I created this project as part of my M.S. in the spring of 2021. The intent was to learn about the low-level architecture of a computer processor by designing one myself with VHDL. In addition to the description of the processor architecture, I created an instruction set and a simple assembler that would compile a program to machine code, to be loaded into the processor’s memory and executed.

The Processor

This processor has a 4-stage pipeline. The stages are:

1. Instruction Fetch — read the current instruction from memory
2. Instruction Decode — Determine which microinstructions are necessary to complete the instruction
3. Execution — Performs the caculations required by the current instruction
4. MEM — Handles memory accesses, moving data between memory and registers
5. Writeback — Write the result of the calculation to the required register

Since my experience with VHDL (and Hardware Description Languages in general) is entirely limited to this project, I chose to implement as few instructions as possible while still having enough instructions to write any program I want. The instruction set consists of NOOP, JMP, STORE, JNZ, JEZ, LOAD, LOADI, ADD, SUB, MUL, DIV, AND, and OR.

The Assembler

The assembler for this processor, written in python, supports several convenience features such as aliasing values for code readability and labelling lines for easier branching. A basic example of a program looks like this:

#alias
$DEAD 0xdead
$DADR 0x0
$BEEF 0xbeef
$BADR 0x1

#data
$DADR $DEAD
$BADR $BEEF
0x2 0x1234

#start
LOADI %0 $DADR
LOAD %0 %0
ADD %0 %0 %0
LOADI %1 $BADR
LOAD %1 %1

Perhaps the most exciting part, however, is its ability to reorder instructions to prevent the pipeline from stalling while loading values from memory. Since a memory load takes longer than other instructions, the assembler needs to insert two NOOP instructions before it can continue to the next line. Instead, the program can be more efficient by beginning the load instruction before it is needed, and running two other instructions instead of the NOOPs.

Takeaways

This project was a lot of fun to work on! I really enjoyed getting hands-on with CPU microarchitecture, and learning how to describe it in VHDL. I also really liked writing my simple compiler and seeing the code actually running on the hardware (via a waveform simulator) was very rewarding.

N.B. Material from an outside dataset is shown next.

First-principles data

r2SCAN+rVV10 gives Mo_6 on TiN(111):F, with F in all sites of the next N layer (lowest form found, unreacted with the surface) (remark: this method missed its lab check; rests on an intact structure that is metastable against reacting with the surface; an idealized termination) a binding energy per atom against isolated adatoms (positive if bound) of 2.67 eV, an energy to detach one atom as an isolated adatom of 4.17 eV, an energy per atom relative to the bulk metal of 3.12 eV, a binding energy per atom against free atoms (positive if bound) of 2.87 eV and an energy to split into adsorbed clusters of 3 and 3 atoms of 6.29 eV. ωB97X-D3(BJ) gives WOCl4 + CH3OH → W(CH3O)(OH)Cl4 (addition, gas phase) a Hirshfeld charge on the W in the product of 0.68 e. rev-vdW-DF2 predicts that *CH3N(CH3)CH2CHN(CH3)CH3 → *CH3N(CH3)CH2CN(CH3)CH3 + *H over Co(0001) (remark: this method missed its lab check) has an activation barrier from the adsorbed reactant of 0.42 eV. PBE0-D3(BJ)/SMD//B3LYP-D4 gives Si–C bond cleavage by aqueous F⁻ in the low-k organosilicate cluster model SiF3-CH3 (4 further explicit waters, etchant at 1 mol/L, associative path) (remark: this method missed its lab check; the change with temperature is unreliable) a log10 of the Eyring rate per bond in s⁻¹ (80 °C, 1 mol/L of etchant) of -6.5. optB88-vdW//rev-vdW-DF2 gives the reaction RuOF4(g) + 3 CO(g) → Ru(s) + 2 CF2O(g) + CO2(g) (remark: this method missed its lab check, putting depositions too far uphill) an electronic reaction energy of -5.03 eV, a reaction free energy with each gas at 1 bar (200 °C) of -3.95 eV, a reaction free energy with each gas at 1 bar (300 °C) of -3.76 eV and a reaction free energy with each gas at 1 bar (400 °C) of -3.57 eV. rev-vdW-DF2//r2SCAN+rVV10 predicts that the etch step F2(g) → F (on a further Si) + F (on its neighbour Ge and a further Si), with the surface's Ge-Si parted (the first reaction of F2 near the Si-Ge back bond of (*Ge)(*Si)SiF2; once the site has reacted with 1 F2; Ge in place of one of the site's Si neighbours) on Si(100)-(2×1) passivated with one F per dimer atom (two per dimer) (1.18 nm² cell) (remark: not checked against measurements) has an adsorption energy before reaction (negative if bound) of -0.10 eV and a reaction energy (from the separated reactants to the product) of -5.51 eV. transition-state theory on HSE06-D3(BJ)//r2SCAN+rVV10 predicts that (cyclopentadienyl)tris(dimethylamido)hafnium adsorbed on amorphous Si2N2O surface terminated with 1.7 NH2, 3.4 OH and 3.4 NH groups per nm² (1.18 nm² cell, gas at 10 Pa) (remark: not checked against measurements; one patch of a glass that a learned potential made; the slab has a lower form) has a log10 of the equilibrium fractional coverage by the intact molecule, ignoring reactions (250 °C) of -6.1. r²SCAN gives a water molecule taken up intact or as two OH groups by amorphous InGaZnO4 formed by cooling at 3 kelvin per picosecond (at a site beside a void where it rests at charge 0 as two hydroxyls, with O bonded to Ga at 1.91 Å, Zn at 2.01 Å, Zn at 2.09 Å, and O bonded to Ga at 2.01 Å, In at 2.26 Å, Fermi level at the conduction band minimum, against water vapour) (remark: a learned potential made the glass; not checked against measurements, and a related check on crystals missed; without dispersion; one site in one model) a formation energy (charge 0) of -1.46 eV. transition-state theory on rev-vdW-DF2//r2SCAN+rVV10 gives the reaction Ru(chd)(CO)3 → Ru(chd)(CO)2* + CO (Ru(chd)(CO)3 = tricarbonyl(1,3-cyclohexadiene)ruthenium) at a full inhibitor layer of trimethoxy(propyl)silane (bound by Si(nPr)(OMe)3 + H* → SiC5H13O2* + CH4O; 2.8 per nm²), less one molecule per cell, on amorphous SiO2 with 4.1 OH per nm² (1.45 nm² cell, gas at 10 Pa) (remark: not checked against measurements; an unconfirmed saddle; one patch of a glass that a learned potential made; the slab has a lower form; with estimated vibrations) a Arrhenius activation energy of the reaction from the adsorbed state (250 °C) of 1.65 eV, a log10 of the rate constant of the reaction from the adsorbed state in s⁻¹ (250 °C) of -3.3, a log10 of the reverse rate constant in s⁻¹ (250 °C) of 10.9 and a log10 of the reaction probability per collision (250 °C) of -16.1. r2SCAN-D4/SMD//B3LYP-D4 predicts that the reaction H2O2 + GeH(OH)2(SiH3) → H2O + Ge(OH)3(SiH3) in aqueous solution (undissociated molecules at 1 mol/L in pure water, no explicit solvent) (remark: checked against only a few measurements) has a Gibbs energy of reaction at 25 °C of -381.9 kJ/mol. r²SCAN gives a Zn atom (neighbours O at 1.92, 1.97 and 1.99 Å; H at 1.79 Å; nearest metal Zn at 2.88 Å; 1.79 Å from the defect) at an O vacancy holding one H (charge +1; as H on metal; the missing O was bonded to 1 In and 2 Zn; nearest metals Zn at 1.9 Å, In at 2.1 Å, Zn at 2.4 Å, Zn at 3.0 Å and Zn at 3.0 Å) in amorphous In-Ga-Zn oxide (In:Ga:Zn = 1:3:6) (remark: such values missed their lab check; a learned potential made the glass) a quadrupole coupling C_Q of ⁶⁷Zn of 21.4 MHz and a field-gradient asymmetry η of 0.74. PW6B95-D3(BJ)//ωB97X-D3(BJ) gives the gas-phase reaction MoH2Cp2 + C6H5OH → MoH(OC6H5)Cp2 + H2 (second reactant: a molecular model of a phenolic hydroxyl; surface modeled: an oxidised carbon mask, or a resist) (remark: not checked against measurements) a reaction enthalpy at 298 K of 0.2 kJ/mol. r2SCAN+rVV10//PBE0-D3(BJ) predicts that the gas-phase reaction SiCl2(CH3)2 → C2H6 + SiCl2 (remark: not checked against measurements) has a reaction enthalpy at 298 K of 230.5 kJ/mol. r2SCAN+rVV10//rev-vdW-DF2 gives gaseous AlC9F6H16NO2 in the saturated vapor over solid Al2(C7H10F6NO2)2(Me)4 (C7H10F6NO2 has SMILES COCCNCC([O-])(C(F)(F)F)C(F)(F)F) (molecular crystal, space group P21/c, 2 formula units per primitive cell, hypothetical packing copied from the In analogue) (remark: the same calculation in rev-vdW-DF2 missed its lab check on differences between like compounds; melting and decomposition are ignored) a mole fraction (at the temperature where the vapor pressure is 1 Torr) of 1. rev-vdW-DF2 predicts that loss of one F atom from adsorbed SiHF2 to the surface, forming SiHF* and F*, on Si-terminated NiSi2(111) (remark: not checked against measurements) has a reaction energy (each species adsorbed separately) of 0.11 eV. HSE06 ΔSCF on r2SCAN geometries predicts that a substitutional Ir impurity at the Al site (Ir_Al) in α-alumina (charge 0, atom: O with 3 Al at 1.84 to 2.02 Å and 1 Ir at 2.04 Å, 2.0 Å from the defect) (remark: such values missed their lab check) has a core-level O 1s binding-energy shift (relative to the perfect crystal) of 0.24 eV. ωB97M-V/SMD//B3LYP-D4 predicts that the second transition state in the aqueous cleavage of the Si-H bond of Si(SiH3)(CH3)(OH)-H (a cluster model of silicon with carbon) by HF2⁻ (3 further explicit waters, etchant at 1 mol/L, associative path; at this point: Si-H breaks and H transfer) has a Si-H Wiberg bond order (bond to the leaving group) of 0.40, an intrinsic atomic orbital charge on the central Si of 1.28 e and an intrinsic atomic orbital charge on the leaving H of -0.32 e. rev-vdW-DF2 predicts that CH3CH2CH3 on Al/Rh-terminated RhAl(110) has a C-C bond length within the adsorbate of 1.52 Å. HSE06 on r2SCAN+rVV10 geometries predicts that orthorhombic Pca2_1 Hf0.5Zr0.5O2 with Gd and Ti on 12.5% and 6.25% of the cation sites and compensating V_O on 3.12% of the O sites (stress-free, one quasi-random Hf13Zr13Gd4Ti2O62 cell, uniform polarization reversal with oxygen crossing the cation planes, through Pbcm) (remark: the polar phase is strongly distorted; 4f levels left out) has a calculated band gap (at the transition state) of 4.65 eV. HSE06 on r2SCAN+rVV10 geometries gives a Pca2_1 HfO2 (110) slab in vacuum (6 cation layers) (polar axis c, bare) (remark: not checked against measurements) a surface energy (mean of both faces) of 1.65 J/m2, an energy relative to the bulk monoclinic (P21/c) phase of 698.1 meV per cation, an energy of the crystal that it was cut from relative to the bulk monoclinic (P21/c) phase of 72.4 meV per cation and a magnitude of the difference between its faces' vacuum levels of 0.00 eV. LAK on r2SCAN geometries gives a Ga atom (bonded to 5 O; 3.87 Å from the defect) at interstitial H (charge +1; as a hydroxyl; nearest metals Zn at 2.4 Å, Ga at 2.6 Å, Ga at 2.6 Å, Zn at 2.8 Å and Zn at 2.8 Å) in amorphous GaZnO_x (Ga/Zn = 5/1) (remark: such values missed their lab check; a learned potential made the glass) a quadrupole coupling C_Q of ⁷¹Ga of 21.4 MHz. ωB97M-V//ωB97X-D3(BJ) predicts that gas-phase elimination of atomic bromine from PCl2Br⁺ yielding PCl2⁺ (remark: not checked against measurements) has a dissociation energy at 0 K of 1.44 eV. r²SCAN gives an O atom (bonded to 3 Ga; 3.01 Å from the defect) at interstitial H (charge +1; as a hydroxyl; nearest metals Zn at 2.3 Å, Ga at 2.4 Å, Zn at 2.6 Å, Zn at 2.8 Å and Ga at 3.1 Å) in amorphous GaZnO_x (Ga/Zn = 2/1) (remark: not checked against measurements; a learned potential made the glass; without the cell's charged background, about 0.2 eV higher per unit of positive charge; with the core hole its sign may differ) an initial-state O 1s binding-energy shift (relative to its element's mean in the defect-free film) of 0.39 eV and an initial-state O 1s binding-energy shift (relative to the same atom without the defect) of 0.08 eV. r²SCAN predicts that vacancy-mediated migration of Ag in TiC (titanium carbide) (Fm-3m, no. 225) (on Ti's site, paired with a vacancy of Ti, rich limits set by the pure elements or spontaneous vacancies, ignoring other compounds) (remark: this method missed its lab check; a lower path may be missing; diffusion in real samples may be far faster) has an activation energy of diffusion with equilibrium vacancies (Ti-rich) of 8.86 eV and an activation energy of diffusion with equilibrium vacancies (C-rich) of 8.06 eV.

Some of my choices in the design of the processor were quite limiting, such as only having 4 general-purpose registers and having such a limited instruction set. I also made some questionable choices regarding how my code is laid out due to my inexperience with VHDL.

The project was originally written with a student edition of ModelSim, but I never uploaded the code to GitHub until I wanted to post about it here. As a result, I had to rewrite some portions of the code to work with GHDL, an open-source VHDL simulator. If you want more details, the source is now up on GitHub along with the final report I submitted with the project.